Tuning into any radio show, armed with an adept deejay, the two players, Armstrong and Rodgers, could easily be played back to back and please the same audience. But that’d most likely be on college radio as neither performer today garners any attention from popular culture. Jazz may have been popular music at one point in our nation’s history just not any longer. Country music and bluegrass never attained that status even as its source material was often similar to its better loved, seemingly more cultivated brother.
Rock and Roll may have unseated both musical vernaculars, but jazz at least saw a moment of widespread acceptance. White folks emulated the form’s players, their style in manner of dress and performance even as most Americans never sought to cop a cowboy stance and sing about rambling. Considering the stifling racism and decades of disapproval, it’s startling that a country comprising a majority of European decedents would basically embrace the cultural other, the minority, in some ways, but continue to relegate the entirety of a race to second class citizenry.
In part what contributes to the relatively confusing situation is the fact that both jazz and any strain of hillbilly styled music can be traced back to the south. Again, being birthed from the blues has a great deal to do with that. But New Orleans seems to have provided a better confluence of cultures as to imbue jazz with a more enticing sound. Coming from some combination of Carribean, African, French and Native American understanding of music, jazz should have immediately become a hugely popular form. It’s sounds encompassed a tremendous amount of the citizenry’s history. Jazz was also, somehow, able to become an art music, while retaining the folk traditions that assisted in founding the genre. The same can’t be said for early country music, though.

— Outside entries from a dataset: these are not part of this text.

BEEF-vdW on rev-vdW-DF2 geometries run on bare Co(0001) surface, ordered monolayer of the phosphonic acid C4H11O3P (R-PO(OH)2 → RPO3H* + ½ H2, R = butyl), packing density 3.81 molecules/nm², 1 per supercell (remark: not checked against measurements; uncertain by about 0.2 μB) finished: change in spin moment of the ferromagnetic slab upon adsorption = 0.1 μB per molecule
Task: estimate the PBE result for HfZrSiGe (Pmm2).
Answer: computed Eg 0.00 eV

Q: What does GW (G₀W₀@PBE) give for cubic rubidium lead bromide (Pm-3m) (under 6 GPa pressure)?
A: The computed Eg is 1.58 eV.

Calculated properties

r2SCAN with HSE06 band edges predicts that a europium-on-zinc substitution (EuZn) in smithsonite (ZnCO3) has a unpaired electrons (charge +1) of 6 and a unpaired electrons (charge 0) of 7.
First-principles data

GFN1-xTB (tight binding) gives Ag3CuI4 [P-43m, #215] a harmonic mean of the directional hole effective masses of 0.709 m_e, a shear modulus (VRH average) of 10.81 GPa, a Young's modulus (Voigt–Reuss–Hill average) of 30.03 GPa, a maximum zone-centre phonon frequency ω_max of the modelled cell of 172.4 cm^-1, a formation energy referenced to the F-43m phases of CuI and AgI of -8.190 meV atom⁻¹ and a VRH Poisson's ratio of 0.389.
| Formula | Space group | Functional | Result |
|---|---|---|---|
| CuO<sub>10</sub>P<sub>2</sub>Ti<sub>2</sub> | P2<sub>1</sub>/c | r²SCAN+U | ⟨μ<sub>spin</sub>(Cu)⟩ including induced moments 1 Bohr magnetons |
| CoGa<sub>3</sub>Mg<sub>2</sub> | Cmcm | r²SCAN | intraband plasma frequency 3.02 eV; r.m.s. Fermi speed 3.85 ×10⁵ m/s; bulk resistivity × electron mean free path 22.8 ×10⁻¹⁶ Ω m²; lowest free-carrier plasma energy 2.54 eV; highest plasma frequency ω<sub>p</sub> in any direction 3.51 eV; ρ<sub>0λ</sub> along the best axis 17.5 ×10⁻¹⁶ Ω m² |
| Bi<sub>2</sub>K<sub>3</sub>LaO<sub>6</sub> | P-3m1 | r²SCAN | average QTAIM atomic volume of K 20.3 Å³; average QTAIM atomic volume of La 18.5 Å³; average QTAIM atomic volume of Bi 29.2 Å³; average QTAIM atomic volume of O 18.3 Å³ |
| Li<sub>3</sub>O<sub>6</sub>Ru<sub>2</sub> | C2/m | r²SCAN | magnetization M 0.00 Bohr magnetons per atom |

First-principles data

Crystal, Symmetry, Case, Theory, Remark, Result, measured
alunite (KAl₃(SO₄)₂(OH)₆), -, -, DFT-PBE, -, calculated smallest direct gap 5.93 eV, -
GdRu2, P63/mmc, -, r2SCAN+D4, -, magnetic moment 2.09 μB per atom, "saturation moment per atom 2.1 μB (MgZn2 type, 0 K)"
A15 Zr₃Au, -, -, MS2, -, ΔHf -0.39 eV/atom, -
barium tin sulfide (BaSn₂S₅), "Pccn, orthorhombic", -, revPBE, -, ΔHf -0.79 eV/atom, -
pyrope garnet Mg₃Al₂Si₃O₁₂, -, -, DFT-r2SCAN, the highest of several, νLO(Γ) 1057 1/cm, -
Pd3P2S8, P-3m1, on the r2SCAN+rVV10 structure, DD-RSH-CAM with spin-orbit coupling, -, calculated smallest direct gap 3.47 eV, -
cubic barium zirconate, -, -, MS2, -, lattice parameter along the a axis 4.198 Å, "a = 4.192 Å (cubic perovskite, powder, 300 K, X-ray diffraction)"
Ta₃N₅ (tantalum(V) nitride), "Cmcm, orthorhombic", -, r2SCAN-L, -, mean atomic volume 12.9 Å^3/atom, volume 12.82 Å³/atom (diffraction)
D022 VNi₃, -, -, r2SCAN+rVV10, -, magnetic moment 0.00 μB per atom, -
pyrite-type MnSe2, Pa-3, -, SCAN, -, lattice parameter along the a axis 6.386 Å, a = 6.42 Å (pyrite)
TbVO4, I41/amd, -, PBE0, -, lattice parameter along the a axis 7.159 Å; length of lattice vector c 6.276 Å, "a = 7.177, c = 6.326 Å (powder)"
orthorhombic YFeO3, Pnma, -, BLYP, -, clamped-ion dielectric permittivity ε(∞) 11.8, -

Much in the same way that pinpointing the birth of jazz becomes an insurmountable task, figuring the starting point of country, or a bit later bluegrass, is all but a futile endeavor. One of the best tools for investigating this, regardless of there being a proper answer or not, is The Anthology of American Folk Music. Cobbled together from Harry Partch’s personal record collection, the tracks represent some of the earliest recorded moments in folk, blues, country, string bands and minstrelsy. Partch, though, was a film maker as opposed to an historian, although he would eventually embrace his scholarly tendencies while compiling the collection for Smithsonian-Folkways.